UNITED STATES
SECURITIES AND EXCHANGE COMMISSION

Washington, D.C.  20549

 

 

 

FORM 8-K

 

 

 

CURRENT REPORT
Pursuant to Section 13 or 15(d) of the
Securities Exchange Act of 1934

Date of Report (Date of Earliest Event Reported):  July 27, 2006 (July 27, 2006)

 


 

 

ENTERPRISE BANCORP, INC.

(exact name of registrant as specified in charter)

 

Massachusetts

0-21021

04-3308902

(State or Other Jurisdiction
of Incorporation)

(Commission
File Number)

(IRS Employer
Identification No.)

 

 

 

222 Merrimack Street
Lowell, Massachusetts

 

01852

(address of principal executive offices)

 

(Zip Code)

 

(978) 459-9000
(Registrant’s telephone number, including area code)

Check the appropriate box below if the Form 8-K filing is intended to simultaneously satisfy the filing obligation of the registrant under any of the following provisions:

o  Written communications pursuant to Rule 425 under the Securities Act (17 CFR 230.425)

o  Soliciting material pursuant to Rule 14a-12 under the Exchange Act (17 CFR 240.14a-12)

o  Pre-commencement communications pursuant to Rule 14d-2(b) under the Exchange Act (17 CFR 240.14d-2(b))

o  Pre-commencement communications pursuant to Rule 13e-4(c) under the Exchange Act (17 CFR 240.13e-4(c))

 




Items 1.01.           Entry into a Material Definitive Agreement

The registrant’s principal subsidiary, Enterprise Bank and Trust Company (the “Bank”), has implemented a supplemental life insurance plan (the “Plan”) for a group of senior management that includes the Bank’s executive vice president and chief operating officer, John P. Clancy, Jr., its executive vice president and chief financial officer, James A. Marcotte, and its executive vice president and chief information officer, Stephen J. Irish (the “Executives”).  Each of the Executives was enrolled in the Plan as of July 27, 2006.  Under the terms of the Plan, and subject to various vesting and forfeiture provisions, if the employee dies while employed by the Bank or following his or her retirement, the employee’s designated beneficiary(ies) will be paid a lump sum benefit determined in accordance with the Plan.  The benefit also vests prior to the employee’s death or retirement upon the employee’s termination of service to the Bank due to permanent disability or upon a change in control of the Bank.  Subject to satisfying the Plan’s vesting and other requirements, the Executives would have the following life insurance benefits as currently provided under the Plan:  Mr.

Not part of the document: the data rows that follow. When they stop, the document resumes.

Computed values

DFT (PBEsol) gives a Zn3HgS4(11-20) slab in P3m1, No. 156 (7.7 Å thick film) an ionization potential (IP) of 6.05 eV. MACE-MPA-0 (machine-learned potential) predicts that Bi3Au2 in P6_3/mmc, No. 194 has a frequency of the lowest Γ-point optical mode (negative values denote imaginary frequencies) of 20.99 cm-1. r²SCAN+D3(BJ) predicts that a 2D form of Re2STe3 in P-1, No. 2 (N = 2 layers) has a conduction band minimum below the vacuum level of 4.05 eV. DFT (r2SCAN) predicts that Al3CuY2 in P3m1, No. 156 has a formation enthalpy of -0.49 eV/atom. hybrid DFT (HSE06) gives an Al2CuPd6(100) slab in Fmmm, No. 69 (6.0 Å thick film) (remark: doubtful: it includes the strain energy of another functional's geometry) a surface energy σ of 1.51 J m⁻². hybrid DFT (HSE06) predicts that Nb substituting for Ta (NbTa) in Ni2TaMg in P4/mmm, No. 123 (1 in every 8 substituted) (remark: doubtful: it includes the strain energy of another functional's geometry) has a ΔE_sub of 0.26 eV. BEEF-vdW predicts that Lu substituting for Ba (LuBa) in 2H-barium nickel trioxide (1 in every 6 substituted) (remark: doubtful: it includes the strain energy of another functional's geometry) has a ΔE_sub of -0.43 eV. DFT (PBEsol) gives neutral antisite Se on the S sublattice (SeS) (site 2 of 5) in a sheet of SnHf2S5Se (27-atom cell, μi = μi(pure element)) a formation energy E_f of 0.23 eV. optB88-vdW gives Hf4Se5S3 in Pm, No. 6 a conduction-band effective mass of 0.41 m₀. PET-OMat-S (machine-learned potential) gives GaAlGe4Sb2 in I-4, No. 82 a bulk modulus of 47 GPa. DFT (r2SCAN) gives a (110) film of Sr2AuBi (about 8 Å thick) an ionization potential (IP) of 3.08 eV. HSE06+D3(BJ) gives a neutral missing S atom (VS) (site 7 of 10) in NbSn3TiS10 in P3m1, No. 156 (calculated in a cell of 45 atoms) a mean density of states in a window of roughly ±0.4 eV centred on EF of 0.141 states/eV per atom.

We ran r2SCAN on the (101) surface of Ti4MnInGa2 [P4/mmm] and found that its surface energy per unit area is 1.65 J/m².

We ran r2SCAN on FeCo2Pd2 [I4/mmm] and found that its max. atomic moment is 3.26 Bohr magnetons, its μ_0M_s is 1.39 T, its Fermi-level spin polarization magnitude is 55 % and its energy by which FM order is favored over the best competing order is 80 meV per magnetic atom.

First-principles data

formula & space group & theory & G-modulus [GPa] & E [GPa] \\
\hline
Th(CN2)2 & R-3 & r²SCAN & 7 & 20 \\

{"formula": "La₄PSbAs₂", "sg": "Cmmm", "case": "ε_biax = -2.25% in the (001) plane", "xc": "HSE06", "calculated band gap [eV]": 0.00}
{"formula": "LaTa3O9", "sg": "Pnma", "xc": "MACE-MPA-0+D3(BJ) (machine-learned potential)", "heat of formation [eV per atom]": -3.25}
{"formula": "C14H16N2S6", "sg": "P-1", "case": "at 4 GPa", "xc": "HSE06+D3(BJ)", "effective mass of electrons [m₀]": 1.30}
{"formula": "In₄AuAg", "sg": "Amm2", "xc": "r²SCAN", "mass density [g/cm³]": 9.153, "⟨dNN⟩ [Å]": 2.868, "cell parameter a [Å]": 13.11, "unit-cell parameter b [Å]": 6.956, "cell parameter along the c axis [Å]": 12.16}
{"formula": "MgCs₂Br₂Cl₂", "sg": "I4/mmm", "xc": "HSE06", "calculated band gap [eV]": 5.45}
{"formula": "Sn₄Ag", "sg": "Ccce", "xc": "r²SCAN", "minimum optical phonon frequency ω_min at the Γ point (imaginary modes negative) [cm⁻¹]": 24.84}
{"formula": "BaZrF6", "sg": "Fm-3m", "case": "-0.75% biaxial strain in the (110) plane", "xc": "PBEsol", "calculated direct band gap [eV]": 7.087}
{"formula": "Ge₆SnSi₃C₆", "sg": "Pm", "case": "ε_biax = +2% in the (001) plane", "xc": "r²SCAN", "remark": "doubtful: two programs disagree under PBEsol", "effective mass of electrons [m₀]": 0.31}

Clancy — $190,080; Mr. Marcotte — $170,500; and Mr. Irish — $154,077.

The Bank will fund its obligations under the Plan through the purchase of single-premium life insurance policies on the lives of the employees enrolled in the Plan.  Subject to vested benefits that may accrue under the Plan and applicable law, the Bank is free to modify or terminate the Plan or the benefits of any individual participant under the Plan at any time.

A copy of the Plan as it applies to the Executives will be included with the registrant’s quarterly report on Form 10-Q for the quarter ending on September 30, 2006.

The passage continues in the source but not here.